### REQUIRED WORK:
According to the mailing list message about finding a number, which regexp does Mikko Rantalainen's suggested parser specification give for "numeric value"?

### PROVIDED PASSAGE:
W3C home > Mailing lists > Public > whatwg@whatwg.org > December 2006

[whatwg] finding a number...

From: Charles McCathieNevile <chaals@opera.com>
Date: Wed, 13 Dec 2006 20:28:09 +0530
Message-ID: <op.tkh6i7cewxe0ny@widsith.local>
On Wed, 13 Dec 2006 19:43:10 +0530, Mikko Rantalainen  
<mikko.rantalainen at peda.net> wrote:

> Charles McCathieNevile wrote:
>> On Wed, 13 Dec 2006 13:17:14 +0530, Henri Sivonen <hsivonen at iki.fi>  
>> wrote:
>>> On Dec 13, 2006, at 08:32, Charles McCathieNevile wrote:
>>>> possible *and no simpler* - this is too simple. Maybe assuming you  
>>>> can  parse numbers out of text is just a dumb idea as a normative  
>>>> part of a  spec.
>>> The attributes always work for any language. For English, the   
>>> textContent works as a *bonus*. It isn't that the spec fails to work  
>>> for  non-English. It is just that a particular *redundant* bonus  
>>> feature  doesn't work for non-English.
>>  The problem with this is that it means copying code the natural way   
>> doesn't work for some non-english speakers, and they have to read the  
>> spec  or guess why. [...]
>
> I think that "they have to read the spec" is a bonus, too.

Yeah, except it turns out to be wishful thinking of the kind WHATWG tries  
strenuously to avoid :( And where the problem is that people who  
habitually use conventions for numbers, it turns out that many of them  
don't really read english documents or mailing lists either...

> Perhaps the parser could be specified as follows:
>
> regexp for "numeric value" is [0-9 ,.]
> scan the numeric value backwards from end
> first character matching regexp [,.] is the decimal separator
>
> This would correctly interpret numbers such as
>
> 1,251,152.124
> 634.46
> 453.436.346,235

  This last is the important use case that the existing method fails.

> 23 236 435 123,121
>
> It would fail for numbers such as
>
> 1,234,456.789,012
> 1.234.456,789.012
>
> but that such formats used in any locale?

Not that I know of. Formats I know of use ".", "," or " " as seperators  
for integer amounts, and "," or "." for decimal seperators. The only  
seperators I know of inside the decimal part are "-", "e" and "E". I can  
imagine someone using the notation for web content in a meter, but I am  
not sure that it is likely.

Of course there are a handful of other types of numbers. One thing that is  
helpful is that in hebrew and arabic, numbers are written LTR even though  
the rest of the text isn't. I am not sure about other LTR languages -  
apparently there are a couple of Indic ones. On the other hand, since I am  
going to meet a handful of people this weekend who specialise in  
publishing for the Indian government, in at least their 22  
constitutionally official languages, I will try to remember to ask. One  
thing that is unhelpful is that in some languages numbers are written  
using ordinary letters. Although I suspect this use is very rare on the  
web, as I believe it is pretty much archaic in the relevant languages.

### INFORMATION GIVEN:
Relaxed structures from a DFT study of the coincidence interface of Si-terminated CoSi2(111) with Al-terminated α-Al2O3(0001)

They can include metastable forms and reference structures, such as a clean host or a free molecule. Learned potentials proposed many of the starting structures, and made any amorphous part.

A slab (Al32Co21O48Si42), relaxed in r2SCAN with the first 143 atoms held:
143
Lattice="9.3964 3.255 0 -7.5171 6.51 0 0 0 30.4403" pbc="T T F"
Si -3.793 3.444 7.12
Si -5.682 6.696 7.107
Si -0.057 3.442 7.119
Si 3.725 3.44 7.129
Si 7.483 3.441 7.128
Si -1.926 6.707 7.096
Si 1.847 6.711 7.108
Co -1.924 2.358 7.804
Co 1.828 2.354 7.771
Co 5.608 2.361 7.788
Co -3.809 5.616 7.759
Co -0.044 5.622 7.75
Co 3.728 5.616 7.787
Co 1.85 8.871 7.788
Si -1.929 4.542 8.529
Si 1.837 4.531 8.495
Si -3.797 7.784 8.531
Si -0.046 1.269 8.555
Si 5.596 4.527 8.559
Si -0.029 7.786 8.557
Si 3.725 7.783 8.569
Si -3.81 5.641 10.047
Si -0.048 5.633 10.02
Si 1.811 2.333 10.051
Si -1.951 2.386 10.075
Si 5.633 2.361 10.067
Si 3.715 5.597 10.06
Si 1.867 8.846 10.071
Co 3.715 1.304 10.834
Co 1.8 4.51 10.795
Co -1.929 4.595 10.848
Co -0.083 1.253 10.889
Co 5.595 4.531 10.909
Co 0.013 7.759 10.886
Co 3.752 7.76 10.903
Si -0.099 3.425 11.493
Si 7.457 3.409 11.645
Si 3.686 3.466 11.565
Si 1.911 6.645 11.606
Si -5.67 6.698 11.59
Si -1.923 6.789 11.612
Si -3.754 3.454 11.664
Si 1.537 4.4 13.033
Si 3.67 1.408 13.113
Si -1.907 4.815 13.103
Si 0.195 7.585 13.143
Si -0.13 1.115 13.205
Si 5.632 4.581 13.212
Si 3.866 7.697 13.226
Co -0.382 3.331 13.811
Co 3.489 3.753 13.869
Co -5.64 6.683 13.855
Co 7.381 3.165 13.965
Co -3.47 3.467 14.037
Co 2.081 6.373 13.963
Co -1.853 6.994 13.974
Si 1.693 2.357 14.454
Si -3.71 5.707 14.536
Si 1.945 8.71 14.513
Si 5.25 2.601 14.585
Si -0.052 5.558 14.592
Si -1.919 1.999 14.95
Si 4.052 5.707 14.962
Al -3.456 3.454 16.486
O -2.092 2.233 16.684
O 4.373 5.738 16.673
Al 1.131 4.927 16.877
Al -7.336 6.383 16.904
Al -2.606 8.012 16.877
O 2.385 3.732 17.247
O 0.558 1.573 17.26
O 5.296 3.177 17.336
O -0.462 4.351 17.337
O -3.211 4.931 17.331
O -4.251 7.568 17.312
O -6.066 5.258 17.391
O 1.544 6.547 17.409
O -1.349 6.908 17.364
O 0.421 9.193 17.405
Al -0.686 2.682 18.032
Al 3.976 4.253 18.014
Al -4.527 5.933 18.125
Al 0.173 7.521 18.131
Al 2.073 2.12 18.366
Al -1.684 5.375 18.425
Al 6.737 3.582 18.545
Al 2.892 7.126 18.615
O 5.422 4.838 19.212
O -1.103 1.188 19.319
O -1.93 3.619 19.293
O 2.861 5.33 19.316
O 3.648 2.818 19.369
O 0.687 3.147 19.36
O -4.83 4.381 19.385
O -0.101 6.046 19.432
O -3.099 6.41 19.423
O -5.684 6.918 19.404
O 1.585 8.085 19.485
O -1.003 8.506 19.466
Al -3.579 3.195 20.169
Al 1.104 4.815 20.213
Al -7.348 6.507 20.248
Al -2.688 8.075 20.246
Al -0.79 2.673 20.62
Al 3.909 4.291 20.627
Al -4.531 5.916 20.675
Al 0.151 7.538 20.711
O 0.409 1.466 21.52
O -2.42 2.219 21.5
O 5.123 3.116 21.528
O 2.275 3.862 21.502
O -0.35 4.299 21.522
O -3.323 4.712 21.527
O 4.371 5.909 21.508
O -6.169 5.474 21.565
O 1.386 6.343 21.551
O -1.487 7.093 21.587
O -4.106 7.572 21.553
O 0.583 9.208 21.572
Al 2.041 2.121 22.539
Al 6.741 3.751 22.549
Al -1.725 5.375 22.548
Al 2.977 7.002 22.553
Al -3.592 3.207 22.798
Al 1.107 4.843 22.826
Al -7.371 6.457 22.854
Al -2.661 8.08 22.858
O -1.145 0.994 23.626
O 3.551 2.617 23.609
Al -0.772 2.673 23.607
O 0.871 3.192 23.595
O -2.053 3.822 23.6
Al 3.939 4.296 23.598
O 5.576 4.825 23.605
O 2.656 5.445 23.609
Al -4.557 5.912 23.637
O -0.202 5.857 23.625
O -2.915 6.434 23.635
O -5.823 7.084 23.623
O 4.493 7.479 23.604
O 1.791 8.066 23.638
O -1.125 8.709 23.642
Al 0.147 7.545 23.672

A slab (Al32Co21O48Si42), relaxed in r2SCAN with the first 143 atoms held:
143
Lattice="9.3964 3.255 0 -7.5171 6.51 0 0 0 30.4403" pbc="T T F"
Si 0.004 0.004 7.24
Si 3.765 6.514 7.204
Si -1.874 3.247 7.208
Si 1.881 3.262 7.204
Si 5.64 3.257 7.204
Si -3.767 6.519 7.208
Si 0.013 6.522 7.208
Co -1.876 5.429 7.835
Co 0.003 2.168 7.894
Co 3.753 2.178 7.859
Co -5.64 5.434 7.894
Co 1.89 5.435 7.859
Co 5.643 5.42 7.859
Co 0.01 8.687 7.894
Si 1.886 1.093 8.648
Si -3.754 4.339 8.606
Si 0.007 4.348 8.606
Si 7.516 4.345 8.648
Si -1.881 7.601 8.606
Si 1.885 7.595 8.648
Si 3.762 4.344 8.663
Si 3.757 2.194 10.148
Si -1.876 5.429 10.122
Si 1.902 5.424 10.148
Si 5.627 5.415 10.148
Si 0 2.168 10.178
Si -5.639 5.435 10.178
Si 0.011 8.685 10.178
Co -3.752 4.336 10.897
Co 0.01 4.351 10.897
Co -1.885 7.601 10.897
Co 1.889 1.102 10.97
Co 3.762 4.344 10.984
Co 7.506 4.343 10.97
Co 1.891 7.588 10.97
Si -1.861 3.267 11.644
Si -3.756 6.498 11.644
Si -0.01 6.523 11.644
Si 0.004 0.004 11.716
Si 5.644 3.243 11.731
Si 1.867 3.265 11.731
Si 3.775 6.526 11.731
Si -3.691 4.306 13.168
Si 0.005 4.42 13.168
Si -1.941 7.563 13.168
Si 1.824 1.116 13.303
Si 3.762 4.344 13.265
Si 7.527 4.28 13.303
Si 1.936 7.637 13.303
Co -1.776 3.242 13.926
Co -3.82 6.437 13.926
Co -0.031 6.609 13.926
Co 0.004 0.004 14.037
Co 5.633 3.17 14.043
Co 1.81 3.311 14.043
Co 3.843 6.552 14.043
Si 3.709 2.12 14.526
Si -1.876 5.429 14.54
Si 5.715 5.41 14.526
Si 1.863 5.503 14.526
Si 0.019 2.135 14.908
Si -5.676 5.436 14.908
Si 0.03 8.718 14.908
Al 0.004 0.004 16.413
O 0.046 1.779 16.698
O -5.999 5.59 16.698
O 0.325 8.919 16.698
Al 4.718 1.713 16.82
Al 1.006 4.832 16.82
Al 5.563 6.487 16.82
O -0.657 4.382 17.258
O -3.392 4.897 17.258
O -1.579 7.009 17.258
O 3.115 1.201 17.361
O 5.1 3.333 17.4
O 2.218 3.692 17.4
O 6.808 5.355 17.361
O 3.969 6.008 17.4
O 1.363 6.477 17.361
Al -1.006 2.74 17.994
Al -4.64 6.021 17.994
Al 0.018 7.527 17.994
Al 3.762 4.344 18.105
Al -1.876 5.429 18.325
Al 2.043 2.225 18.539
Al 6.457 3.915 18.539
Al 2.787 6.893 18.539
O -1.206 1.16 19.212
O -5.909 6.984 19.212
O 1.487 8.145 19.212
O 0.499 3.142 19.308
O -5.044 4.517 19.308
O -1.082 8.63 19.308
O -2.077 3.711 19.356
O -0.287 6.115 19.356
O -3.264 6.463 19.356
O 3.521 2.854 19.463
O 5.174 4.881 19.463
O 2.592 5.299 19.463
Al 0.004 0.004 20.119
Al -3.75 3.304 20.197
Al 0.902 4.869 20.197
Al -2.779 8.116 20.197
Al -0.933 2.714 20.594
Al -4.698 5.971 20.594
Al 0.004 7.603 20.594
Al 3.762 4.344 20.698
O 0.256 1.511 21.46
O -2.555 2.261 21.504
O 4.993 3.143 21.546
O 2.106 3.88 21.546
O -0.49 4.355 21.484
O -3.499 4.767 21.484
O -6.335 5.543 21.46
O 4.188 6.011 21.546
O 1.208 6.425 21.504
O -1.638 7.166 21.484
O -4.28 7.602 21.504
O 0.452 9.235 21.46
Al 1.879 2.175 22.516
Al 6.582 3.798 22.516
Al -1.876 5.429 22.5
Al 2.825 7.06 22.516
Al 0.004 0.004 22.748
Al 4.712 1.644 22.81
Al 0.949 4.872 22.81
Al 5.626 6.517 22.81
O 1.535 0.628 23.561
O 6.267 2.237 23.586
Al -0.955 2.705 23.566
O 3.4 2.659 23.605
O 0.685 3.229 23.586
O -2.217 3.88 23.567
O 8.095 4.274 23.561
O 5.403 4.874 23.605
O 2.483 5.5 23.605
O -0.364 5.909 23.567
Al -4.696 5.994 23.566
O -3.047 6.499 23.567
Al 0.023 7.589 23.566
O 4.334 7.567 23.586
O 1.657 8.132 23.561
Al 3.762 4.344 23.66

A slab (Al32Co21O48Si42), relaxed in r2SCAN with the first 143 atoms held:
143
Lattice="9.3964 3.255 0 -7.5171 6.51 0 0 0 30.4403" pbc="T T F"
Si 1.873 1.074 7.262
Si -3.748 4.354 7.263
Si 3.76 4.345 7.235
Si -0.011 4.349 7.263
Si 7.537 4.346 7.262
Si -1.875 7.588 7.263
Si 1.871 7.615 7.262
Co 0.001 0.005 7.929
Co -1.869 3.265 7.944
Co 1.877 3.255 7.895
Co 5.646 3.259 7.895
Co -3.758 6.505 7.944
Co -0.007 6.521 7.944
Co 3.758 6.521 7.895
Si 3.76 2.176 8.645
Si 1.881 5.43 8.645
Si 5.639 5.43 8.645
Si 0.007 2.175 8.724
Si -5.639 5.426 8.724
Si -1.878 5.43 8.729
Si -0.001 8.689 8.724
Si 0.001 0.005 10.221
Si -1.836 3.273 10.228
Si 1.869 3.255 10.178
Si 5.649 3.252 10.178
Si -3.767 6.473 10.228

### RESPONSE BOX:
[0-9 ,.]